Tomorrow is Alaska’s Primary Election. Citizens across the state will head to the polls to vote for both national and state senators and representatives. In Bethel, where many people speak Yup'ik as a first language, those polls will have translators to explain the ballot. One of those translators you’ve heard for decades on KYUK: John Active. KYUK talked with Active about what he does on election day and why it matters.
KYUK: How long do you spend preparing to translate the ballot?
Active: Well, I keep looking at it throughout the day to make sure I got it down pat, because I translate for elders, and sometimes villagers are here, too, who’re voting absentee ballots or question ballots, and then I’ll translate for them.
KYUK: So how do they protect voter privacy? Is it that you explain the ballot in Yupik before someone enters the ballot box?
Active: I read what’s printed on this ballot that’s written in the Yup'ik language, and then sometimes they’ll ask me, "Who should I vote for?" And I’ll say, "I can’t tell you. You’ve got to make up your own mind. You have to vote for who you want, whoever you choose.”
KYUK: And then they go by themselves into the ballot…
Active: No, no. I go in with them. I have to read the ballot for them, and then they’ll hear what I say, and then of course, they’ll vote for whoever they want.
KYUK: So you watch them mark whoever they’re voting for?
Active: Yeah, in case they make a mistake. You can’t put an X on the ballot. You have to fill in the oval with the black ink pen.
KYUK: How many years have you been helping translate the ballots in Bethel?

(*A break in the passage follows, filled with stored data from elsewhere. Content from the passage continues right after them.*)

Learned estimates of DFT results for possibly hypothetical materials

ML-r2SCAN+rVV10 gives I-42m V3S(110) on Pmn21 Cu3PSe4(110) (remark: this method failed a lab check) a work of separation W_sep of 2.04 J/m².
ML-r2SCAN+rVV10 gives Ba3V2O8(0001) on top of BaSnO3(100), lattice match 4 (remark: this method failed a lab check) a work of separation W_sep of 1.05 J/m².
ML-r2SCAN+rVV10 gives NiSi(001) on top of Ag(111) (remark: this method failed a lab check) a work of separation W_sep of 2.27 J/m².
ML-r2SCAN+rVV10 predicts that Fd-3m ZnGa2O4(100) on P63/mmc BSn(10-11) (remark: this method failed a lab check) has a work of separation W_sep of 2.08 J/m².
ML-r2SCAN+rVV10 predicts that I-42d CdSnAs2(101) on F-43m BeSe(110), fit 2 (remark: this method failed a lab check) has a work of separation W_sep of 0.25 J/m².
ML-r2SCAN+rVV10 gives hexagonal CdS(11-20) on top of AlB2(0001) (remark: this method failed a lab check) a work of separation W_sep of 1.04 J/m².
ML-r2SCAN+rVV10 gives KBr(110) on top of Sb(0001) (remark: this method failed a lab check) a work of separation W_sep of 0.24 J/m².
ML-r2SCAN+rVV10 gives HfB2(10-11) on top of NaBr(100) (remark: this method failed a lab check) a work of separation W_sep of 0.50 J/m².
ML-r2SCAN+rVV10 gives InTe(110) on top of Sm2O2S(0001) (remark: this method failed a lab check) a work of separation W_sep of 0.44 J/m².
ML-r2SCAN+rVV10 predicts that P4/mbm RbAlF4(100) on Im-3m W(100) (remark: this method failed a lab check) has a work of separation W_sep of 0.87 J/m².
ML-r2SCAN+rVV10 predicts that c-BN(110) on top of SrTiN2(001), lattice match 2 (remark: this method failed a lab check) has a work of separation W_sep of 0.52 J/m².
ML-r2SCAN+rVV10 gives In(101) on top of PbTe(100) (remark: this method failed a lab check) a work of separation W_sep of 0.57 J/m².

Active: Must be about five years up to now. Some of the elections are really tough when they have a lot of propositions and things, and you have a lot to read. And sometimes the elders don’t understand. So we do a little explaining about what’s on the ballot. Then when they understand it, then they’ll vote whichever way they want.
KYUK: Do you feel like what you’re doing is valuable?
Active: Of course I do! Otherwise I wouldn’t do it. It’s a long day: 6:30 in the morning until 9:30 at night. I really enjoy it. I enjoy meeting all the people that I haven’t seen in a while when they come to vote, and I’m always encouraging the elders especially to vote.
KYUK: And is there anything on this ballot that’s tricky to translate?
Active: No, this time it’s really easy. Looks like we’re going to be done early.
KYUK: And do you always vote on election day?
Active: I always do. I make sure I vote first, because I ain’t going to have time for the rest of the day, because I'll be helping translate.
KYUK: John, thank you.
You can vote tomorrow at two places in Bethel: the Cultural Center and the LKSD Board Room. Translators will be available at both sites. The polls open at 7 a.m., and close at 8 p.m.